We can also add [images](https://pytorch.org/docs/stable/tensorboard.html#torch.utils.tensorboard.writer.SummaryWriter.add_image), [matplotlib figures](https://pytorch.org/docs/stable/tensorboard.html#torch.utils.tensorboard.writer.SummaryWriter.add_figure), [videos](https://pytorch.org/docs/stable/tensorboard.html#torch.utils.tensorboard.writer.SummaryWriter.add_video), [audio](https://pytorch.org/docs/stable/tensorboard.html#torch.utils.tensorboard.writer.SummaryWriter.add_audio), [text](https://pytorch.org/docs/stable/tensorboard.html#torch.utils.tensorboard.writer.SummaryWriter.add_text), [graph data](https://pytorch.org/docs/stable/tensorboard.html#torch.utils.tensorboard.writer.SummaryWriter.add_graph), and other stuff.

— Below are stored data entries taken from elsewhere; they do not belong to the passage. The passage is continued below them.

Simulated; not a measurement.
{"formula": "CuMgPtO4", "space_group": "Imma", "property": "band gap", "method": {"name": "HSE06, without phonons or spin–orbit coupling, but for the values that name the coupling", "program": "dft", "known_error": "In our tests on nine magnetic oxides of copper, HSE06's gap was always wider than the measured one, by 1.4 eV on average."}, "notes": ["Whether the gap is direct is judged in the zone of the magnetic cell, which is twice as large as the crystal's primitive cell and folds its bands.", "Excitations within a partly filled d shell can absorb light far below this gap.", "That is with the moments along c, and is only an estimate, since a magnet's band edges may be other states in the two methods.", "The remaining notes are on the crystal's structure and ground state.", "r²SCAN binds monovalent Cu in oxides too weakly against divalent Cu and the metal, by about 0.1 eV for each Cu atom in our test against measurement. So it makes Cu₂O unstable against CuO and Cu, though the real one is stable.", "r²SCAN can choose the wrong magnetic order, or give one to a crystal that really has none."], "values": {"band_gap_eV": 3.16, "gap_type": "indirect", "least_direct_gap_eV": 3.23, "band_gap_with_spin_orbit_eV": 3.14, "sizes_of_the_largest_moments_within_atomic_spheres_μB": {"Cu": 0.74, "O": 0.13}}, "structure": {"cell": {"a": 5.781, "b": 6.088, "c": 8.937}, "sites": [["Cu", "4c", 0.25, 0.25, 0.25], ["Mg", "4e", 0, 0.25, 0.6591], ["Pt", "4a", 0, 0, 0], ["O", "8h", 0, 0.0328, 0.2256], ["O", "8i", 0.2265, 0.25, 0.9744]], "relaxed_in": "r²SCAN", "starting_structure": "a calculated one from the Alexandria database"}, "ground_state": {"method": "r²SCAN", "program": "dft", "energy_above_hull_meV_per_atom": 46, "band_gap_eV": 1.45, "band_gap_with_spin_orbit_eV": 1.43, "magnetic_order": "antiferromagnetic"}, "notes_on_the_results": {"notes": ["The gap with spin–orbit coupling is HSE06's, less the 0.02 eV that the coupling takes from the gap in r²SCAN on this structure."]}, "run_times": {"this_property": ["HSE06 single point with band energies (28 atoms, 30 k-points, bands at 4 k-points, spin-polarised): 99 s on 16 vCPUs (AMD EPYC)."]}}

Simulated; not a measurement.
{"formula": "ScNbFe4", "space_group": "F-43m", "property": "magnetic ground state among collinear orders", "method": {"name": "r²SCAN", "program": "dft", "known_error": "On metals of V to Ni other than oxides and halides in our tests, it told rightly whether a magnet has a net moment or is an antiferromagnet in 82 of 96, made strong magnets' net moments 14% too large on average, and gave moments to 13 of 22 that have no magnetic order. Its competing phases and elements may have used one too. Put on one zero, their energies agreed within 0.13 meV per atom in nine of ten, but about one magnetic run in fifty ended in another state."}, "notes": ["The moments are spins alone, and a site's is that within a sphere whose radius is about 0.4 of its atom's shortest bond.", "The polarisation is averaged over about 0.1 eV.", "Moments that are too large can reverse the polarisation's sign, as they do in iron.", "r²SCAN puts the magnetic metals Cr, Fe and Co too low in energy beside many of their compounds, so one that has been made can seem unstable, most of all where that element is among its competing phases.", "In our tests r²SCAN made most magnetic metals' net moments too large, a few by over half. A weak moment can be several times too large, and even a large one may not be real."], "caution": "Some of these results are doubtful; see the notes after them.", "values": {"magnetic_order": "ferrimagnetic", "kind_of_order_is_decided_in_this_method": true, "net_moment_μB_per_formula_unit": 7.16, "magnetisation_T": 0.99, "site_moments_μB": {"Sc": -0.49, "Nb": -1.07, "Fe": 2.48}, "spin_polarisation_at_fermi_level_percent": 18, "list_of_orders": [{"order": "the ground state's order (spins opposed in none of the Fe–Fe pairs at 2.46 Å and all of the Fe–Nb pairs at 2.89 Å)", "energy_meV_per_magnetic_atom": 0}, {"order": "spins opposed in 1/4 of the Fe–Fe pairs at 2.46 Å and 3/4 of the Fe–Nb pairs at 2.89 Å (0.4 μB on Nb)", "energy_meV_per_magnetic_atom": 138}, {"order": "spins opposed in 1/4 of the Fe–Fe pairs at 2.46 Å (0.1 μB on Nb)", "energy_meV_per_magnetic_atom": 140}]}, "measured": ["Measured on Sc0.5Nb0.5Fe2 (alloy, P63/mmc): saturation moment per atom 0.1433 μB (4 K, magnetometry)."], "structure": {"cell": {"a": 6.966}, "sites": [["Sc", "4a", 0, 0, 0], ["Nb", "4c", 0.25, 0.25, 0.25], ["Fe", "16e", 0.6251, 0.6251, 0.6251]], "relaxed_in": "r²SCAN", "starting_structure": "a calculated one from the Open Quantum Materials Database"}, "ground_state": {"method": "r²SCAN", "program": "dft", "energy_above_hull_meV_per_atom": 7}, "notes_on_the_results": {"notes": ["By their coarse meshes of k-points, the list's energies can be several meV off.", "This is the lowest state found from 13 collinear starts. The list's distances and energies, per Fe, are from rougher runs with fewer k-points, on the structure relaxed from parallel spins. Some spins of a parallel start turned over by themselves, so there is no relaxed parallel state to compare with. The list leaves out further states, from +211 up."]}}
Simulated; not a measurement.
{"formula": "LiIrB", "space_group": "Fddd", "property": "surface energy and work function", "of": {"face": "(0 1 1)", "termination": "half a plane of Li, with Ir at 0.92 Å beneath it as cut"}, "method": {"name": "r²SCAN on a slab", "program": "dft", "known_error": "In our r²SCAN tests, work functions were 0.2 eV too low on average and up to 0.7 (37 faces of 16 crystals), and five elements' mean surface energies within 21% of measurement; compounds' are untested."}, "notes": ["The surface stress is rough: in our test on one face of a metal, it went from 0.8 to 1.9 N/m with the mesh and the thickness.", "The cut leaves half of one plane on each side, and a face that ends in a whole plane can have very different values.", "The slab is bare and stoichiometric. A learned potential (PET-OMat) chose its cut and starting positions, from which r²SCAN relaxed it. A reconstruction may have been missed, and no other thickness was tried.", "The values leave out spin–orbit coupling."], "values": {"surface_energy_J_per_m2": 1.69, "work_function_eV": 3.83, "tensile_surface_stress_averaged_over_directions_N_per_m": 1.2, "outer_atoms_move_out_from_slab_middle_A": {"Li": -0.06}}, "structure": {"origin_choice": 2, "cell": {"a": 6.131, "b": 9.184, "c": 10.444}, "sites": [["Li", "16c", 0, 0, 0], ["Ir", "16g", 0.125, 0.125, 0.4919], ["B", "16f", 0.125, 0.4487, 0.125]], "relaxed_in": "r²SCAN", "starting_structure": "a measured one from the Crystallography Open Database", "slab": {"atoms": 48, "thickness_A": 13.8, "surface_cell": {"a": 6.13, "b": 6.95, "gamma": 90.0}}}, "ground_state": {"method": "r²SCAN", "program": "dft", "energy_above_hull_meV_per_atom": 0, "magnetic_order": "none"}, "notes_on_the_results": {"notes": ["The cut breaks 9.4 Ir–B (2.13 Å), 9.4 Ir–Ir (2.77 to 2.78 Å), 9.4 Li–B (2.37 to 2.69 Å), 9.4 Li–Ir (2.57 to 2.88 Å) and 9.4 Li–Li (2.76 to 3.03 Å) bonds per nm², for the two new faces together.", "Another cut of this face gives 1.69 J/m², as the mean of its two sides."]}, "run_times": {"this_property": ["The learned potential PET-OMat, first guess at the structure, which DFT may not use (12 atoms): 10 s on 4 vCPUs (AMD EPYC).", "The learned potential PET-OMat, screening and relaxations of candidate slabs, 3 runs (at most 112 atoms): from 70 s (1 face) to 5.9 min (12 faces) on 16 vCPUs, summing to 8.4 min.", "r²SCAN relaxation in a fixed cell, 6 runs (cell with vacuum): from 45 s (24 atoms, 49 k-points, 7 steps) to 98 s (48 atoms, 36 k-points, 6 steps) on 16 vCPUs (Intel Xeon), summing to 6.4 min.", "r²SCAN single point, 9 runs: from 16 s (12 atoms, 1,300 k-points) to 1.9 min (48 atoms, 72 k-points, cell with vacuum) on 16 vCPUs (Intel Xeon), summing to 8.6 min.", "Together these used 6.3 vCPU-hours.", "These runs were for 6 cuts of its faces together."]}}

Just because we can doesn't mean that we want to...


We can use the [event_accumulator](https://github.com/tensorflow/tensorboard/blob/master/tensorboard/backend/event_processing/event_accumulator.py) to retrieve the stored information.

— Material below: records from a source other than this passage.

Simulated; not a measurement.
{"formula": "SrMoO4", "space_group": "I4_1/a", "property": "the gap and the moments in a hybrid functional", "method": {"name": "a hybrid functional, starting from the crystal as relaxed in r²SCAN", "program": "dft", "settings": {"hybrid": "r2SCANh"}, "run_in": "r²SCANh", "as_run": ["The DFT code calculated the crystal as relaxed in r²SCAN, with no atom moved, in r²SCANh, which has 10% exact exchange at every range, with the rest of exchange and correlation from r²SCAN."], "in_general": "Bands and any moments are made self-consistent in the hybrid from the ground state's magnetic order, with atoms held and without spin–orbit coupling. The less a crystal screens, the more exact exchange it needs. In our tests against 125 nonmagnetic solids' measured gaps, HSE06 was mostly nearer where PBE0 gave under 5 eV, which averaged 0.5 too wide. PBE0 was nearer above. Beyond 6.5 eV both fell short. The DFT code gives the levels and the moments, and our own scripts find the band edges among them."}, "notes": ["The DFT code calculated the crystal as relaxed in r²SCAN, with no atom moved, in r²SCANh, which has 10% exact exchange at every range, with the rest of exchange and correlation from r²SCAN."], "values": {"band_gap_by_r²SCANh_in_eV": 5.01}, "structure": {"origin_choice": 2, "cell": {"a": 5.411, "c": 11.987}, "sites": [["Sr", "4a", 0, 0.25, 0.125], ["Mo", "4b", 0, 0.25, 0.625], ["O", "16f", 0.138, 0.0137, 0.7065]], "relaxed_in": "r²SCAN", "starting_structure": "a measured one from the Crystallography Open Database"}, "notes_on_the_results": {"notes": ["Band gap (r²SCANh): 5.01 eV, direct, at Γ. r²SCAN's own gap is 4.16 eV, and direct."]}, "run_times": {"this_calculation": ["r²SCANh single point with band energies (12 atoms, 32 k-points, bands at 3 k-points): 47 s on 16 vCPUs (AMD EPYC)."]}}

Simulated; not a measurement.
{"formula": "CoSb3", "space_group": "Im-3", "property": "the optical frequencies, with the atoms that move in each", "method": {"name": "lattice dynamics at Γ, starting from the crystal as relaxed in r²SCAN+D3", "program": "our DFT code", "run_in": "r²SCAN+D3", "as_run": ["Our DFT code calculated the vibrations at Γ by perturbation theory in r²SCAN+D3, for the relaxed crystal."], "in_general": "The harmonic frequencies at the zone centre of the primitive cell are calculated in the ground state's own method and magnetic order, for a metal or an insulator. They leave out the longitudinal shift, anharmonicity and the rest of the zone, so they can't show that a crystal is stable. Against 15 or more crystals' measurements, r²SCAN's and HSE06's highest frequency was typically 2 or 3% off, more if soft. Our DFT code gives the force constants, or VASP the forces on displaced atoms, from which our own scripts take them. The scripts impose the crystal's symmetry and the acoustic sum rule, and find the modes."}, "notes": ["Our DFT code calculated the vibrations at Γ by perturbation theory in r²SCAN+D3, for the relaxed crystal."], "values": {"lowest_optical_vibration_at_Γ_in_cm⁻¹": 83, "highest_vibration_at_Γ_without_the_longitudinal_shift_in_cm⁻¹": 277}, "structure": {"cell": {"a": 9.003}, "sites": [["Co", "8c", 0.25, 0.25, 0.25], ["Sb", "24g", 0, 0.1586, 0.3339]], "relaxed_in": "r²SCAN+D3", "starting_structure": "a measured one from the Crystallography Open Database"}, "notes_on_the_results": {"notes": ["Optical vibrations at Γ in cm⁻¹, each with the element that has the largest share of its kinetic energy: 83 (×3, 98% Sb), 88 (×3, 100% Sb), 114 (×3, 100% Sb), 117 (80% Sb), 124 (×3, 90% Sb), 136 (×2, 80% Sb), 138 (×2, 100% Sb), 149 (×3, 96% Sb), 156 (×3, 100% Sb), 157 (100% Sb), 181 (×3, 90% Sb), 184 (100% Sb), 184 (×3, 100% Sb), 192 (×2, 100% Sb), 250 (×3, 87% Co), 256 (80% Co), 260 (×3, 89% Co), 269 (×2, 80% Co), 277 (×3, 85% Co). In a polar crystal these are the transverse frequencies.", "Each element's frequency in cm⁻¹, if one of its atoms moved in every primitive cell, all in step, with the other atoms held, as a root mean square over sites and directions: Co 248 and Sb 148. The root mean square of all the frequencies at Γ, with the three acoustic ones as zero, is 178 cm⁻¹."]}, "run_times": {"this_calculation": ["Our DFT code, r²SCAN+D3 DFPT Γ-point phonons with their ground state (16 atoms, 5×5×5 k-mesh): 20 min on 16 vCPUs (AMD EPYC)."]}}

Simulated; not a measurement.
{"formula": "ScTiRuIr", "space_group": "F-43m", "property": "Bader charges", "method": {"name": "r²SCAN, with Bader's analysis of the density", "program": "our DFT code", "known_error": "In our tests on over 100 crystals, our DFT code's and VASP's mean charges of an element differed by 0.01 e in the median, and by about 0.3 e at most, in perchlorates, where our DFT code's match a calculation with all the electrons."}, "notes": ["A Bader charge is not an oxidation state: in a salt it's usually smaller, and in an alloy it also counts how the atoms share the space.", "Our own script averages the atoms' charges, and gives any maximum of the density on a bond between two like atoms of a non-metal or metalloid to those atoms.", "Electrons between the atoms, as in an electride, count as an atom's unless the density has a maximum there.", "The values leave out spin–orbit coupling."], "structure": {"cell": {"a": 6.273}, "sites": [["Sc", "4a", 0, 0, 0], ["Ti", "4b", 0.5, 0.5, 0.5], ["Ru", "4c", 0.25, 0.25, 0.25], ["Ir", "4d", 0.75, 0.75, 0.75]], "relaxed_in": "r²SCAN", "starting_structure": "a calculated one from the Alexandria database"}, "values": {"mean_charges_e": {"Sc": 1.57, "Ti": 1.51, "Ru": -1.14, "Ir": -1.95}, "mean_basin_volumes_Å3": {"Sc": 9.1, "Ti": 9.4, "Ru": 19.8, "Ir": 23.4}}, "ground_state": {"method": "r²SCAN", "program": "our DFT code", "energy_above_hull_meV_per_atom": 48, "magnetic_order": "none"}, "run_times": {"this_property": ["Our DFT code, r²SCAN single point with Bader charges (4 atoms, 15×15×15 k-mesh): 12 s on 4 vCPUs (AMD EPYC)."]}}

* acc = event_accumulator.EventAccumulator(PATH)
* acc.Tags() : Return all tags found as a dictionary (e.g. acc.Tags()['scalars'] and acc.Tags()['histograms']).
* acc.Scalars(tag) : Given a summary tag, return all associated `ScalarEvent`s.
* acc.Graph() : Return the graph definition, if there is one.
* acc.MetaGraph() : Return the metagraph definition, if there is one.
* acc.Histograms(tag) : Given a summary tag, return all associated histograms.
* acc.CompressedHistograms(tag) : Given a summary tag, return all associated compressed histograms.
* acc.Images(tag) : Given a summary tag, return all associated images.
* acc.Audio(tag) : Given a summary tag, return all associated audio.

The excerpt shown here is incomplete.